- After closing seven stores and filing for bankruptcy in August, Noon Mediterranean has found a buyer, reported Restaurant Business. California-based Elite Restaurant Group shelled out $731,000 plus $100,000 in bankruptcy costs for the 12 remaining Noon restaurants, known for build-your-own gyros.
- Elite will transition Noon locations to the Daphne’s restaurant brand, a 23-unit fast-casual Greek concept it took over earlier this year. The converted restaurants will feature menu items from both Noon and Daphne's. Elite, which also acquired Slater’s 50/50 burger chain in 2016 and Patxi’s Pizza in September, expects the deal to close within the next three months.
- A rising star of the competitive Mediterranean fast-casual scene as recently as February, Noon had attracted $20 million from private investors in 2017. Sales grew almost 30% in 2016 but have since dropped 8.8% year over year, according to Restaurant Business. The small chain started in 2011 as VertsKebap, a döner shop in Austin, Texas, but rebranded to Verts in 2015 and then to Noon Mediterranean last year.
For a short couple of years, Noon Mediterranean was a hit in the now-booming fast-casual Mediterranean space — in 2016, the company was hoping to boast 250 stores by 2020. Despite rebranding assistance from the same company that developed Sweetgreen and private investments worth $20 million, Noon struggled. It's unclear what exactly brought down the restaurant, which saw its co-founder and CEO depart in the midst of its bankruptcy, but it seems steep lease prices may be partially to blame. Burgeoning competition didn't help either — in August, for example, popular Mediterranean chain Cava gobbled up another big Mediterranean player, Zoe’s Kitchen, with funding from Panera founder Ron Shaich.
Mediterranean concepts have enjoyed 11% growth on restaurant menus in the last five years in recent years due to consumer demand for healthier quick-service options. From hummus to tabbouleh and fresh pita to flavorful salads, the cuisine has caught the watchful eye of Whole Foods, which named it a top-five trend for 2018, and dietitians who consistently rank the fiber, fish and fats within the category as a winning lifestyle choice. This consumer interest is reflected by the rise of Mediterranean and Middle Eastern chains Cava, Roti, Hummus and Pita Co. and Taïm.
Elite, for its part, has made plenty of moves in the past few years, starting in 2016 with its acquisition of Slater’s bacon-and-beef burgers. That chain was only in California at the time and has since expanded to four states — a move that could foreshadow Noon's future under the restaurant group. Elite bought Daphne’s in April and then teased “two more acquisitions” after announcing its deal with deep-dish chain Patxi’s Pizza in September. Franchising could be a part of Patxi’s future, making that model a possibility for the new Daphne’s/Noon hybrid as well. Though Noon loses its brand in this deal, the new Daphne’s hybrid will incorporate Noon’s popular assembly-line model for gyros with Daphne’s signature Greek plates.

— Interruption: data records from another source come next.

Relaxed point defects in GeCu2S2Se (Cc)

Each is one defect in a periodic cell, named by the atoms that it adds and removes. Nearby atoms may have rearranged, and its site needn't be the most stable one. Unless it was free, the lattice is the bulk crystal's, which may come from another functional.

One S vacancy (Cu16Ge8S15Se8, charge -2), loosely relaxed in r2SCAN+rVV10:
47
Lattice="5.3604 -5.6724 -6.2168 5.3604 5.6724 -6.2168 7.6472 -5.6724 6.1831" pbc="T T T"
Cu 10.066 -0.343 -11.636
S 12.9 -2.823 -9.339
S 9.65 -0.884 -9.349
Ge 11.794 -0.979 -8.7
Cu 8.582 -2.737 -8.508
Cu 8.699 0.935 -8.397
S 11.837 -4.72 -6.231
S 8.443 -3.005 -6.249
S 15.223 -2.939 -6.157
Se 5.344 -1.397 -6.154
Se 11.839 -1.041 -6.225
S 8.513 0.952 -6.135
S 5.343 3.316 -6.142
Ge 6.639 -4.559 -5.775
Ge 10.693 1.053 -5.589
Ge 13.946 -4.655 -5.505
Cu 7.474 2.846 -5.471
Cu 10.565 -3.02 -5.429
Cu 7.692 -1.038 -5.446
Se 7.547 -4.691 -3.275
Se 4.354 0.985 -3.25
S 10.794 -6.671 -3.104
S 4.308 -2.903 -3.111
S 10.806 -2.845 -3.146
S 7.548 -0.967 -3.107
Se 10.835 1.005 -3.086
Se 14.008 -4.706 -3.006
Ge 12.91 -6.834 -2.353
Ge 9.668 -1.059 -2.445
Ge 3.262 -1.012 -2.447
Cu 9.867 -4.744 -2.346
Cu 6.44 -2.782 -2.296
Cu 6.609 0.937 -2.317
Cu 9.611 -8.384 -2.2
Cu 12.888 -2.665 -2.203
S 9.688 -4.702 -0.076
Se 3.222 -0.846 -0.053
S 6.455 -2.797 -0.024
Se 9.863 -0.948 0.044
Ge 12.032 -4.518 0.268
Cu 8.927 -6.653 0.741
Cu 8.6 -2.926 0.75
Cu 12.082 -9.124 0.757
Cu 5.516 -0.923 0.811
S 8.749 -6.682 3.04
S 8.74 -2.862 3.031
Cu 7.83 -4.776 3.629

One Se vacancy (Cu16Ge8S16Se7, charge -2), loosely relaxed in r2SCAN+rVV10:
47
Lattice="5.3604 -5.6724 -6.2168 5.3604 5.6724 -6.2168 7.6472 -5.6724 6.1831" pbc="T T T"
S 9.599 -0.918 -9.326
Ge 11.742 -1.038 -8.724
Cu 8.419 -2.685 -8.557
Cu 8.683 1.007 -8.576
S 8.528 -2.784 -6.284
S 15.059 -2.809 -6.255
Se 11.877 -0.98 -6.253
S 8.536 0.989 -6.266
S 11.802 -4.678 -6.233
Ge 7.44 -4.618 -5.601
Ge 10.692 1.076 -5.624
Ge 13.927 -4.62 -5.521
Cu 10.643 -2.898 -5.418
Cu 7.38 2.755 -5.45
Cu 7.986 -0.915 -5.28
S 10.833 -6.653 -3.177
Se 7.594 -4.672 -3.15
S 10.786 -2.851 -3.151
Se 10.801 1.04 -3.154
S 7.512 2.832 -3.158
Se 14.009 -4.746 -3.121
S 4.3 -2.77 -3.137
S 7.504 -0.908 -3.103
Se 4.279 1.061 -3.085
Ge 9.668 -1.033 -2.499
Ge 3.149 -0.937 -2.502
Cu 9.624 -8.329 -2.316
Cu 9.943 -4.784 -2.322
Cu 6.419 -2.727 -2.333
Cu 12.908 -2.746 -2.291
Cu 6.563 0.972 -2.287
Ge 12.885 -6.926 -2.058
S 12.96 -10.396 -0.089
S 9.846 -4.731 -0.062
S 6.495 -2.825 -0.075
S 12.913 -2.851 -0.03
Se 3.259 -0.984 -0.034
Se 9.73 -0.996 -0.047
Ge 12.137 -5.01 0.472
Cu 8.644 -3.009 0.688
Cu 8.872 -6.544 0.798
Cu 5.615 -0.942 0.79
Cu 12.032 -0.949 0.802
Cu 11.661 -8.923 0.914
S 8.666 -2.841 2.928
S 8.653 -6.633 3.067
Cu 7.789 -4.679 3.849

One Cu vacancy (Cu15Ge8S16Se8, charge -1), loosely relaxed in r2SCAN+rVV10:
47
Lattice="5.3604 -5.6724 -6.2168 5.3604 5.6724 -6.2168 7.6472 -5.6724 6.1831" pbc="T T T"
S 9.628 -0.944 -9.323
Ge 11.78 -1.019 -8.713
Cu 8.491 -2.724 -8.52
Cu 8.775 0.987 -8.506
S 8.581 -2.828 -6.252
S 11.828 -4.733 -6.236
Se 5.37 -1.005 -6.222
Se 11.872 -1.002 -6.241
S 8.583 0.938 -6.214
Ge 13.968 -4.627 -5.614
Ge 10.731 1.083 -5.601
Ge 7.461 -4.625 -5.545
Cu 10.688 -2.961 -5.426
Cu 7.452 2.723 -5.421
Cu 7.705 -0.946 -5.339
S 10.786 -2.847 -3.151
S 10.752 -6.619 -3.148
Se 14.088 -4.675 -3.146
Se 7.477 -4.588 -3.11
S 4.367 -2.815 -3.081
S 7.493 -1.062 -3.082
Se 4.307 0.989 -3.118
Se 10.82 0.986 -3.136
S 7.527 2.815 -3.14
Ge 12.89 -6.712 -2.5
Ge 3.155 -1.092 -2.494
Ge 9.611 -1.05 -2.524
Cu 9.792 -4.73 -2.367
Cu 9.636 -8.399 -2.319
Cu 12.891 -2.727 -2.327
Cu 6.667 0.886 -2.311
S 9.714 -4.707 -0.056
S 6.486 -2.857 -0.124
S 12.984 -2.823 -0.056
S 12.976 -10.38 -0.034
S 9.75 -8.495 -0.041
Se 3.262 -0.988 -0.021
Se 9.777 -0.998 -0.045
Ge 11.843 -4.626 0.601
Cu 8.844 -6.602 0.793
Cu 8.553 -2.944 0.776
Cu 5.628 -1.001 0.789
Cu 12.1 -0.932 0.8
Cu 11.84 -8.635 0.855
S 8.656 -6.618 3.073
S 8.667 -2.839 3.053
Cu 7.778 -4.725 3.909

One Ge vacancy (Cu16Ge7S16Se8, charge -4), loosely relaxed in r2SCAN+rVV10:
47
Lattice="5.3604 -5.6724 -6.2168 5.3604 5.6724 -6.2168 7.6472 -5.6724 6.1831" pbc="T T T"
S 9.66 -0.959 -9.296
Ge 11.844 -0.916 -8.707
Cu 8.76 0.956 -8.478
Cu 8.539 -2.678 -8.332
S 15.041 -2.811 -6.287
S 11.779 -4.696 -6.221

Though Mediterranean flavors aren’t new, as American chefs have been using spices like za’atar and harissa for years now, they are still innovative in fast-casual. But whether all of these concepts can survive in a climate of consolidation — in a field where larger operators see a profitable future — depends on how well this “lifestyle choice” sticks with consumers.